Interestingly, some of the free tools share their source code, but not all of them do. I guess, in a community with a large proportion of non-programmers, it might not be that interesting. The tools seem also created by single creators; the collaboration that FOSS promises might not be as useful to them and/or pose a significant overhead. (Seems this community’s view on licensing is also different, even for the creative works in graphics and music; the similar-to-FOSS Creative Commons Licenses are rarely used; instead a brief paragraph stating creator’s wishes about commercial use and attribution are common)
I want to add to this - as a designer in the industry for a very long time now. It never really occurred to me to be a FOSS Designer. I always just thought of open-source as a developer world. Literally the other day, was the first time I thought “I wonder if designers can contribute to open-source and how that works?”

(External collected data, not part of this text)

Zn 12.313 7.714 6.627
Ga 10.752 10.462 6.827
In 3.87 6.794 6.908
O 5.681 2.274 6.99
Ga 1.867 3.839 6.981
Ga 8.167 5.765 7.176
O 5.888 7.007 7.245
Ga 2 9.356 7.225
O 8.667 1.167 7.409
O 12.4 11.018 7.411
Zn 11.415 5.203 7.532
O 3.838 9.041 7.486
O 7.134 10.31 7.48
O 11.774 1.79 7.642
O 4.649 12.649 7.684
O 2.432 2.308 7.85
O 0.577 4.835 7.801
Zn 0.804 1.148 7.856
O 7.454 4.291 8.075
O 11.584 7.04 8.213
O 8.365 7.292 8.161
In 5.125 10.692 8.226
O 9.792 10.009 8.306
In 4.335 1.852 8.598
O 2.844 6.796 8.714
O 1.255 9.169 8.839
Zn 6.639 7.185 9.055
In 10.061 8.021 9.148
Ga 8.574 1.063 9.219
Ga 11.409 2.642 9.185
Ga 8.256 10.616 9.184
O 1.022 12.557 9.261
O 11.172 4.451 9.367
In 1.159 5.911 9.439
In 12.687 10.518 9.575
Zn 2.768 12.048 9.717
In 3.144 8.607 9.78
O 6.933 1.656 9.852
O 4.749 3.453 9.947
O 3.836 10.545 9.869
O 6.511 11.21 9.853
O 9.834 2.12 9.973
O 8.981 12.244 9.952
In 6.82 3.798 10.123
O 5.39 8.183 10.128
O 0.04 2.117 10.153
O 4.06 0.675 10.334
O 8.319 9.173 10.424
O 11.327 9.053 10.53
O 6.633 5.871 10.592
O 1.914 4.461 10.776
Ga 11.179 5.471 10.894
O 12.684 6.54 10.897
O 11.832 12.009 10.859
In 6.054 0.033 10.982
Ga 0.299 0.438 10.964
O 9.778 6.661 10.985
Zn 6.372 9.557 11.025
Ga 3.595 3.953 11.289
O 0.955 9.657 11.343
Ga 5.057 6.751 11.403
O 3.253 7.353 11.422
Ga 10.129 12.299 11.436
O 1.939 12.384 11.737
Zn 9.76 2.77 11.789
In 0.607 3.249 11.832
Ga 12.643 8.238 11.812
Zn 8.155 5.968 11.891
O 8.14 3.918 12.022
Ga 3.273 0.778 12.08
O 11.376 4.017 12.127
In 9.594 8.764 12.055
O 4.576 5.101 12.312
O 2.923 2.552 12.418
O 10.095 0.951 12.493
O 0.329 1.361 12.642
Ga 1.532 10.799 12.633
O 7.182 0.401 12.663
O 9.688 10.951 12.669
O 6.493 10.153 12.791
O 4.648 12.656 12.756

A periodic cell (Ga24HIn24O96Zn24, charge +1), relaxed in r2SCAN:
169
Lattice="12.855 0 0 0 12.855 0 0 0 12.855" pbc="T T T"
O 5.559 7.452 0.178
O 0.679 7.617 0.215
In 2.716 7.888 0.446
O 8.27 7.372 0.462
O 11.139 8.839 0.62
O 3.087 9.932 0.558
O 0.256 10.518 0.794
O 0.859 4.023 0.925
Zn 4.821 10.724 0.869
In 7.913 11.545 0.878
Ga 5.816 0.709 1.105
Zn 7.958 3.259 1.112
Ga 6.735 8.563 1.153
Zn 11.155 10.827 1.256
Zn 0.576 0.59 1.425
Ga 10.197 0.931 1.408
In 11.712 4.084 1.446
In 5.195 5.749 1.369
O 11.106 6.005 1.432
Zn 2.446 3.104 1.56
O 9.925 2.773 1.738
Zn 12.22 7.492 1.735
O 4.302 1.663 1.757
Zn 9.356 6.574 1.913
O 8.094 9.67 1.923
O 2.076 12.182 1.872
O 11.659 12.78 1.913
O 6.672 4.447 2
O 6.077 11.959 2.013
O 3.474 6.877 2.055
O 6.975 1.827 2.152
O 5.408 9.363 2.288
O 8.984 12.731 2.333
O 3.763 4.257 2.606
In 1.258 10.452 2.709
O 1.462 1.788 2.837
O 6.218 6.849 3.019
In 5.472 2.991 3.079
O 10.562 10.49 3.144
In 3.184 0.579 3.196
O 0.233 8.516 3.158
O 8.973 5.143 3.4
Ga 3.006 5.674 3.432
O 9.912 7.778 3.402
Ga 9.102 9.408 3.403
Zn 7.935 0.845 3.637
O 11.83 3.796 3.608
Zn 4.674 8.08 3.555
O 1.231 6.051 3.658
O 2.69 9.303 3.721
In 6.146 10.784 3.733
Zn 9.902 3.228 3.781
Ga 7.165 5.496 3.845
Zn 11.015 12.252 3.855
Zn 11.755 9.369 4.246
Ga 1.652 7.847 4.292
O 0.013 11.158 4.337
O 4.216 11.981 4.317
In 0.165 1.936 4.515
O 11.1 1.192 4.554
O 4.29 1.962 4.554
Ga 0.07 4.955 4.586
O 8.543 2.314 4.729
O 6.274 4.136 4.801
O 3.506 6.903 4.765
O 7.948 9.83 4.774
In 9.932 6.35 4.911
O 6.915 12.51 4.909
O 5.297 9.384 5.106
Zn 3.571 10.329 5.148
O 1.114 3.626 5.315
O 11.911 6.128 5.519
O 7.845 6.612 5.464
In 5.125 0.427 5.77
Zn 4.678 3.575 5.823
O 0.98 0.623 5.925
O 10.961 8.861 5.901
O 9.978 11.839 5.942
Zn 8.101 11.464 6.046
Ga 0.629 11.71 5.994
O 1.245 8.088 6.067
In 6.928 8.469 6.132
Zn 10.406 0.961 6.398
O 2.231 10.92 6.389
In 7.655 2.851 6.489
O 9.69 4.952 6.548
O 3.475 4.737 6.638
Zn 12.341 7.711 6.728
Ga 10.731 10.432 6.847
O 5.649 2.22 6.902
In 3.91 6.789 6.939
Ga 1.906 3.829 7.004
Ga 8.136 5.761 7.213
Ga 2.019 9.316 7.211
O 8.643 1.163 7.324
O 5.949 6.989 7.29
O 12.396 11.015 7.365
O 11.758 1.841 7.529
Zn 11.401 5.205 7.541
O 3.85 8.997 7.456
O 7.183 10.267 7.471
O 4.632 12.591 7.647
O 2.451 2.28 7.835
O 0.543 4.779 7.753
Zn 0.791 1.164 7.866
O 7.421 4.261 8.05
O 8.459 7.271 8.204
In 5.117 10.63 8.198
O 11.758 7.011 8.384
O 9.892 9.966 8.405
In 4.383 1.855 8.563
O 2.794 6.837 8.704
O 1.173 9.118 8.78
Ga 8.563 1.056 9.131
Ga 11.402 2.651 9.12
Zn 6.727 7.246 9.101
Ga 8.272 10.562 9.176
O 1.014 12.559 9.228
In 10.153 7.997 9.276
O 11.129 4.46 9.365
In 1.096 5.918 9.364
In 12.722 10.578 9.529
Zn 2.778 12.087 9.667
O 6.918 1.638 9.778
O 3.798 10.546 9.836
O 6.501 11.136 9.831
O 9.839 2.082 9.914
O 4.764 3.474 9.895
In 3.009 8.639 9.861
O 8.938 12.23 9.89
O 0.058 2.146 10.074
In 6.828 3.794 10.107
O 5.352 8.165 10.11
O 4.098 0.673 10.277
O 8.332 9.122 10.446
O 1.933 4.436 10.635
O 6.665 5.884 10.584
O 11.398 9.145 10.733
O 11.802 12.045 10.802
In 6.078 0 10.924
Ga 0.27 0.479 10.932
Ga 11.106 5.38 10.965
O 12.738 6.27 11.032
O 9.797 6.666 11.041
Zn 6.342 9.516 11.007
Ga 3.587 3.97 11.224
O 1.158 9.879 11.26
Ga 5.045 6.734 11.38
O 3.209 7.287 11.42
Ga 10.092 12.315 11.37
Zn 9.741 2.74 11.742
O 1.961 12.532 11.701
In 0.627 3.293 11.819
Zn 8.142 5.943 11.913
H 0.287 6.602 11.894
Ga 3.347 0.853 12.031
O 8.124 3.893 12.018
O 11.303 3.935 12.124
In 9.55 8.791 12.165
Ga 12.608 9.036 12.231
O 4.602 5.073 12.273
O 9.971 0.945 12.443
O 2.921 2.585 12.361
O 7.169 0.407 12.631
O 0.17 1.375 12.593
O 9.661 10.997 12.632
Ga 1.787 10.976 12.656
O 4.644 12.605 12.686
O 6.524 10.098 12.765
Relaxed structures: C2/m As2Te3(100) on Pm-3m SrZrO3(100)

2 cells of As2Te3(100) on 5 of SrZrO3(100), with [010] along [010]; the film is strained by +3.3% and +2.9% in the plane and −1.2% along its normal. The learned potential PET-MAD placed the film on the substrate, for up to three pairs of terminations. DFT then relaxed up to 6 Å on each side of the interface, with the rest of the substrate held and the rest of the film rigid, and the same atoms of each slab alone.

The interface (32 As, 75 O, 25 Sr, 48 Te and 25 Zr atoms), relaxed in r2SCAN+rVV10:
205
Lattice="4.1398 0 0 0 20.6991 0 0 0 61.44" pbc="T T F"
O 0.002 2.064 6.576
Zr 2.068 2.065 6.562
O 2.075 4.136 6.575
O 0.002 6.204 6.576
Zr 2.068 6.205 6.562
O 2.075 8.276 6.575
O 0.002 10.344 6.576
Zr 2.068 10.345 6.562
O 2.075 12.415 6.575
O 0.002 14.483 6.576
Zr 2.068 14.485 6.562
O 2.075 16.555 6.575
O 0.002 18.623 6.576
Zr 2.068 18.624 6.562
O 2.075 20.695 6.575
Sr 4.132 4.134 8.396
Sr 4.132 8.274 8.396
Sr 4.132 12.414 8.396
Sr 4.132 16.554 8.396
Sr 4.132 20.694 8.396
O 2.075 2.068 8.516
O 2.075 6.208 8.516
O 2.075 10.348 8.516
O 2.075 14.487 8.516
O 2.075 18.627 8.516
O 2.084 -0.001 10.604
O 0.004 2.07 10.602
Zr 2.071 2.069 10.607
O 2.084 4.139 10.604
O 0.004 6.21 10.602
Zr 2.071 6.209 10.607
O 2.084 8.279 10.604
O 0.004 10.35 10.602
Zr 2.071 10.349 10.607
O 2.084 12.419 10.604
O 0.004 14.489 10.602
Zr 2.071 14.489 10.607
O 2.084 16.558 10.604
O 0.004 18.629 10.602
Zr 2.071 18.628 10.607
Sr 0 0 12.653
O 2.07 2.07 12.653
Sr 0 4.14 12.653
O 2.07 6.21 12.653
Sr 0 8.28 12.653
O 2.07 10.35 12.653
Sr 0 12.419 12.653
O 2.07 14.489 12.653
Sr 0 16.559 12.653
O 2.07 18.629 12.653
O 2.07 0 14.723
O 0 2.07 14.723
Zr 2.07 2.07 14.723
O 2.07 4.14 14.723
O 0 6.21 14.723
Zr 2.07 6.21 14.723
O 2.07 8.28 14.723
O 0 10.35 14.723
Zr 2.07 10.35 14.723
O 2.07 12.419 14.723
O 0 14.489 14.723
Zr 2.07 14.489 14.723
O 2.07 16.559 14.723
O 0 18.629 14.723
Zr 2.07 18.629 14.723
Sr 0 0 16.793
O 2.07 2.07 16.793
Sr 0 4.14 16.793
O 2.07 6.21 16.793
Sr 0 8.28 16.793
O 2.07 10.35 16.793
Sr 0 12.419 16.793
O 2.07 14.489 16.793
Sr 0 16.559 16.793
O 2.07 18.629 16.793
O 2.07 0 18.863
O 0 2.07 18.863
Zr 2.07 2.07 18.863
O 2.07 4.14 18.863
O 0 6.21 18.863
Zr 2.07 6.21 18.863
O 2.07 8.28 18.863
O 0 10.35 18.863
Zr 2.07 10.35 18.863
O 2.07 12.419 18.863
O 0 14.489 18.863
Zr 2.07 14.489 18.863
O 2.07 16.559 18.863
O 0 18.629 18.863
Zr 2.07 18.629 18.863
Sr 0.001 0.086 20.8
Sr 0 8.324 20.808
O 2.08 1.737 20.913
Sr 4.121 4.263 20.905
O 2.061 6.395 20.921
O 2.064 10.122 20.924
Sr 4.136 12.399 20.881
O 2.065 14.662 20.874
Sr 0.004 16.389 20.892
O 2.123 18.78 21.021
O 2.049 4.128 22.511
O 2.053 12.409 22.49
O 4.137 1.994 22.916
O 0 14.468 22.91
O 2.065 16.541 22.908
Zr 2.058 2.134 22.987
Zr 2.04 6.172 23.037
O 4.113 6.253 22.985
O 4.121 10.23 22.997
Zr 2.051 10.415 23.044
Zr 2.082 14.415 22.975
Zr 2.118 18.617 23.051
O 0.051 18.648 23.3
O 2.022 8.275 23.363
O 2.071 20.669 23.44
Sr 4.071 8.278 24.672
Sr 4.092 0.343 24.837
Sr 0.102 16.364 24.8
O 2.108 2.384 24.996
O 2.061 5.697 24.986
O 2.079 10.966 24.982
O 2.028 14.291 24.974
Sr 4.111 4.203 25.052
Sr 0.014 12.476 25.059
O 2.285 17.875 25.249
Te 1.537 18.873 26.872
Te 1.781 8.277 27.397
Te 3.753 15.121 28.271
As 3.296 20.175 28.392
As 3.788 9.8 28.464
Te 3.793 5.136 28.573
As 1.493 16.834 29.396
Te 1.534 1.935 29.702
Te 1.716 11.944 29.713
As 1.667 6.645 29.813
Te 3.701 18.639 30.441
As 3.764 13.862 30.705
Te 3.77 8.578 30.785
As 3.844 3.638 30.898
Te 1.647 15.524 31.744
As 1.652 0.524 31.914
Te 1.546 5.225 32.136
As 1.745 10.734 32.063
Te 3.789 1.77 33.241
Te 3.789 12.12 33.241
Te 3.783 7.767 34.206
Te 3.783 18.117 34.206
As 1.715 9.074 35.417
As 1.715 19.424 35.417
Te 1.712 4.32 35.585
Te 1.712 14.67 35.585
As 3.783 5.966 36.687
As 3.783 16.316 36.687
Te 3.78 1.069 36.928
Te 3.78 11.418 36.928
Te 1.715 7.85 37.736
Te 1.715 18.199 37.736
As 1.711 2.96 37.975
As 1.711 13.31 37.975
Te 3.781 4.609 39.072
Te 3.781 14.958 39.072
As 3.788 10.202 39.245
As 3.788 20.551 39.245
Te 1.72 1.159 40.456
Te 1.72 11.509 40.456
Te 1.713 7.156 41.42
Te 1.713 17.506 41.42
As 3.785 8.463 42.631
As 3.785 18.813 42.631
Te 3.781 3.709 42.8
Te 3.781 14.058 42.8
As 1.714 5.355 43.902
As 1.714 15.705 43.902
Te 1.71 0.458 44.142
Te 1.71 10.807 44.142
Te 3.785 7.238 44.951
Te 3.785 17.588 44.951
As 3.781 2.349 45.189
As 3.781 12.699 45.189
Te 1.711 3.997 46.287
Te 1.711 14.347 46.287
As 1.718 9.591 46.46
As 1.718 19.94 46.46
Te 3.789 0.548 47.67
Te 3.789 10.897 47.67
Te 3.783 6.545 48.635
Te 3.783 16.894 48.635
As 1.715 7.852 49.846
As 1.715 18.201 49.846
Te 1.711 3.109 49.961
Te 1.711 13.459 49.961
As 3.777 4.746 51.101
As 3.777 15.096 51.101
Te 3.779 10.23 51.347
Te 3.779 20.579 51.347
Te 1.704 6.58 52.144
Te 1.704 16.93 52.144
As 1.706 1.778 52.349
As 1.706 12.128 52.349
Te 3.784 3.385 53.49
Te 3.784 13.735 53.49
As 3.788 9.106 53.705
As 3.788 19.456 53.705
Te 1.715 0.086 54.887
Te 1.715 10.435 54.887

The strained slab of C2/m As2Te3(100) alone (32 As and 48 Te atoms), relaxed in r2SCAN+rVV10:
80
Lattice="4.1398 0 0 0 20.6991 0 0 0 40.96" pbc="T T F"
Te 1.712 8.196 6.573
Te 1.712 18.544 6.572
As 3.781 9.559 7.739
As 3.781 19.906 7.74
Te 3.782 4.951 7.957
Te 3.782 15.303 7.957
As 1.711 6.534 9.091
As 1.711 16.885 9.091
Te 1.713 1.739 9.233
Te 1.714 12.09 9.234
Te 3.782 8.428 10.089
Te 3.782 18.778 10.092
As 3.781 3.536 10.328
As 3.781 13.887 10.328
As 1.714 0.423 11.504
Te 1.712 5.15 11.454
As 1.714 10.773 11.504
Te 1.712 15.501 11.454
Te 3.784 1.723 12.778
Te 3.784 12.072 12.778
Te 3.778 7.72 13.742
Te 3.778 18.069 13.742
As 1.71 9.027 14.953
As 1.71 19.376 14.953
Te 1.706 4.273 15.122
Te 1.706 14.622 15.122
As 3.778 5.919 16.224
As 3.778 16.268 16.224
Te 3.775 1.021 16.465
Te 3.775 11.371 16.465
Te 1.71 7.802 17.273
Te 1.71 18.152 17.273
As 1.706 2.913 17.511
As 1.706 13.262 17.511
Te 3.776 4.561 18.609
Te 3.776 14.911 18.609
As 3.783 10.154 18.782
As 3.783 20.504 18.782
Te 1.714 1.112 19.992
Te 1.714 11.461 19.992
Te 1.708 7.109 20.957
Te 1.708 17.458 20.957
As 3.78 8.415 22.168
As 3.78 18.765 22.168
Te 3.776 3.661 22.337
Te 3.776 14.011 22.337
As 1.708 5.308 23.439
As 1.708 15.657 23.439
Te 1.705 0.41 23.679
Te 1.705 10.76 23.679
Te 3.78 7.191 24.487
Te 3.78 17.541 24.487
As 3.776 2.302 24.726
As 3.776 12.651 24.726
Te 1.706 3.95 25.823
Te 1.706 14.3 25.823
As 1.713 9.543 25.996
As 1.713 19.893 25.996
Te 3.784 0.5 27.207
Te 3.784 10.85 27.207
Te 3.778 6.497 28.172
Te 3.778 16.847 28.172
As 1.71 7.804 29.383
As 1.71 18.154 29.383
Te 1.706 3.062 29.498
Te 1.706 13.411 29.498
As 3.772 4.699 30.637
As 3.772 15.049 30.637
Te 3.774 10.182 30.884
Te 3.774 20.532 30.884
Te 1.699 6.533 31.681
Te 1.699 16.882 31.681
As 1.701 1.731 31.885
As 1.701 12.081 31.885
Te 3.779 3.338 33.027
Te 3.779 13.688 33.027
As 3.782 9.059 33.242
As 3.782 19.408 33.242
Te 1.71 0.039 34.424
Te 1.71 10.388 34.424

The interface (32 As, 75 O, 25 Sr, 48 Te and 25 Zr atoms), relaxed in r2SCAN+rVV10:
205
Lattice="4.1398 0 0 0 20.6991 0 0 0 64" pbc="T T F"
O 2.052 2.053 7.48
O 2.052 6.193 7.48
O 2.052 10.333 7.48
O 2.052 14.473 7.48
O 2.052 18.613 7.48
Sr 0.012 0.011 7.791
Sr 0.012 4.151 7.791
Sr 0.012 8.29 7.791
Sr 0.012 12.43 7.791
Sr 0.012 16.57 7.791
Zr 2.069 2.069 9.505
Zr 2.069 6.209 9.505
Zr 2.069 10.349 9.505
Zr 2.069 14.488 9.505
Zr 2.069 18.628 9.505
O 4.137 2.063 9.562
O 2.067 4.137 9.562
O 4.137 6.203 9.562
O 2.067 8.277 9.562
O 4.137 10.342 9.562
O 2.067 12.416 9.562
O 4.137 14.482 9.562
O 2.067 16.556 9.562
O 4.137 18.622 9.562
O 2.067 20.696 9.562
O 2.069 2.069 11.637
O 2.069 6.209 11.637
O 2.069 10.348 11.637
O 2.069 14.488 11.637
O 2.069 18.628 11.637
Sr 0 4.137 11.698
Sr 0 8.277 11.698
Sr 0 12.417 11.698
Sr 0 16.557 11.698
Sr 0 20.697 11.698
O 2.07 0 13.693
O 0 2.07 13.693
Zr 2.07 2.07 13.693
O 2.07 4.14 13.693
O 0 6.21 13.693
Zr 2.07 6.21 13.693
O 2.07 8.28 13.693
O 0 10.35 13.693
Zr 2.07 10.35 13.693
O 2.07 12.419 13.693
O 0 14.489 13.693
Zr 2.07 14.489 13.693
O 2.07 16.559 13.693
O 0 18.629 13.693
Zr 2.07 18.629 13.693
Sr 0 0 15.763
O 2.07 2.07 15.763
Sr 0 4.14 15.763
O 2.07 6.21 15.763
Sr 0 8.28 15.763
O 2.07 10.35 15.763
Sr 0 12.419 15.763
O 2.07 14.489 15.763
Sr 0 16.559 15.763
O 2.07 18.629 15.763
O 2.07 0 17.833
O 0 2.07 17.833
Zr 2.07 2.07 17.833
O 2.07 4.14 17.833
O 0 6.21 17.833
Zr 2.07 6.21 17.833
O 2.07 8.28 17.833
O 0 10.35 17.833
Zr 2.07 10.35 17.833
O 2.07 12.419 17.833
O 0 14.489 17.833
Zr 2.07 14.489 17.833
O 2.07 16.559 17.833
O 0 18.629 17.833
Zr 2.07 18.629 17.833
Sr 0 0 19.903
O 2.07 2.07 19.903
Sr 0 4.14 19.903
O 2.07 6.21 19.903
Sr 0 8.28 19.903
O 2.07 10.35 19.903
Sr 0 12.419 19.903
O 2.07 14.489 19.903
Sr 0 16.559 19.903
O 2.07 18.629 19.903
O 2.07 0.005 21.705
O 2.07 8.288 21.75
O 2.07 12.407 21.845
Zr 2.07 14.482 21.948
O 0.001 14.593 21.878
O 0 2.097 21.994
Zr 2.07 2.056 21.956
O 0.001 6.144 21.951
Zr 2.071 6.234 21.96
Zr 2.07 10.345 21.955
O 0 18.617 22.003
Zr 2.07 18.655 21.951
O 0 10.342 22.073
O 2.07 4.136 22.158
O 2.07 16.583 22.166
O 2.07 1.632 24.025
O 2.072 6.63 24.018
O 2.072 14.207 23.993
O 2.07 19.054 24.024
Sr 0 -0.001 24.056
Sr 0.001 4.152 24.101
Sr 0.001 8.338 24.125
O 2.071 10.182 24.077
Sr 0 16.58 24.088
Sr 0 12.378 24.241
O 2.07 4.125 25.58
O 2.07 16.582 25.676
Zr 2.07 2.019 25.949
O 0 2.131 25.929
O 0.003 6.144 25.907
O 0.001 10.347 25.924
O 0.002 14.519 25.927
Zr 2.07 14.5 25.931
O 0 18.596 25.883
Zr 2.072 6.251 25.959
Zr 2.07 18.704 25.951
Zr 2.071 10.31 26.053
O 2.071 12.395 26.071
O 2.071 8.268 26.332
O 2.07 0.007 26.386
Te 2.134 4.486 28.706
Te 2.142 14.624 29.017
Te 0.066 1.016 30.049
As 0.065 5.741 29.983
As 0.074 16.061 30.06
Te 0.07 11.454 30.172
As 2.136 2.619 31.22
Te 2.138 8.2 31.405
As 2.136 12.961 31.422
Te 2.137 18.506 31.386
Te 0.065 4.495 32.27
Te 0.07 14.902 32.403
As 0.069 20.327 32.42
As 0.069 9.96 32.522
Te 2.136 1.258 33.546
As 2.139 6.885 33.682
Te 2.138 11.514 33.731
As 2.138 17.23 33.696
Te 0.068 8.194 34.949
Te 0.068 18.544 34.949
Te 0.062 3.842 35.913
Te 0.062 14.191 35.913
As 2.134 5.149 37.124
As 2.134 15.498 37.124
Te 2.13 0.395 37.293
Te 2.13 10.744 37.293
As 0.062 2.041 38.395
As 0.062 12.391 38.395
Te 0.059 7.493 38.636
Te 0.059 17.843 38.636
Te 2.134 3.924 39.444
Te 2.134 14.274 39.444
As 2.13 9.384 39.682
As 2.13 19.734 39.682
Te 0.06 0.683 40.78
Te 0.06 11.033 40.78
As 0.067 6.276 40.953
As 0.067 16.626 40.953
Te 2.138 7.583 42.163
Te 2.138 17.933 42.163
Te 2.132 3.231 43.128
Te 2.132 13.58 43.128
As 0.064 4.538 44.339
As 0.064 14.887 44.339
Te 0.06 10.133 44.508
Te 0.06 20.482 44.508
As 2.132 1.43 45.609
As 2.132 11.779 45.609
Te 2.129 6.882 45.85
Te 2.129 17.231 45.85
Te 0.064 3.313 46.658
Te 0.064 13.663 46.658
As 0.06 8.773 46.897
As 0.06 19.123 46.897
Te 2.13 0.072 47.994
Te 2.13 10.421 47.994
As 2.137 5.665 48.167
As 2.137 16.015 48.167
Te 0.068 6.972 49.378
Te 0.068 17.322 49.378
Te 0.062 2.619 50.343
Te 0.062 12.969 50.343
As 2.134 3.926 51.554
As 2.134 14.276 51.554
Te 2.13 9.533 51.669
Te 2.13 19.883 51.669
As 0.056 0.821 52.808
As 0.056 11.171 52.808
Te 0.058 6.304 53.055
Te 0.058 16.654 53.055
Te 2.123 2.655 53.852
Te 2.123 13.004 53.852
As 2.125 8.203 54.056
As 2.125 18.552 54.056
Te 0.063 9.81 55.198
Te 0.063 20.159 55.198
As 0.066 5.181 55.413
As 0.066 15.53 55.413
Te 2.134 6.51 56.595
Te 2.134 16.86 56.595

If a designer has input into a FOSS project it’s going to be hard to get that implemented because they may not know the language that the particular project is written in. They have to rely on other volunteers being willing to help them implement their recommendations. And everyone has their own recommendations.
as @jcklpe said here too - I really wonder how they will prioritize; but I guess it would be just the same with code contributions. In the end the ‘owners’ of the product will implement if they see fit.
So perhaps its more of a requirements to contribute. For example - if you want to contribute design there needs to be a fully clickable prototype, notes, and documentation on the changes you are making and why. The design needs to be open so that anyone with the link can also access any assets available (or also upload new assets to the pull request)
In the end, if it gets implemented or not would be really up to the “PM” of the project.
Perhaps if we created a simple framework for people to understand how to contribute, more people would be willing to do so.
Designers may not know the language, but if they have an interesting contribution, the owner can definitely reach out to them to discuss more so they can allocate time to implement if worthwhile.
As I’ve talked to other FOSS projects it’s clear that those with the most effective UX are just more organized. They plan, they have roadmaps, they prioritize. This is the world in which UX is very helpful.
The smaller repos with little UX experience are MUCH harder to work with. I’m very empathetic to their pressures. But many don’t understand what UX can do, and how it can save them time.
There really are two UX paths here: 1) To introduce UX into a repo that doesn’t understand UX well and 2) Work for team that appreciates UX and knows how to prioritize it. Both are reasonable goals. The risk with #1 is that they may not want it and honestly, there may be little anyone can do.
This is why I’m trying to call out the teams that do great UX to show that it is happening, get the community to know it can happen and get people to say “more please”.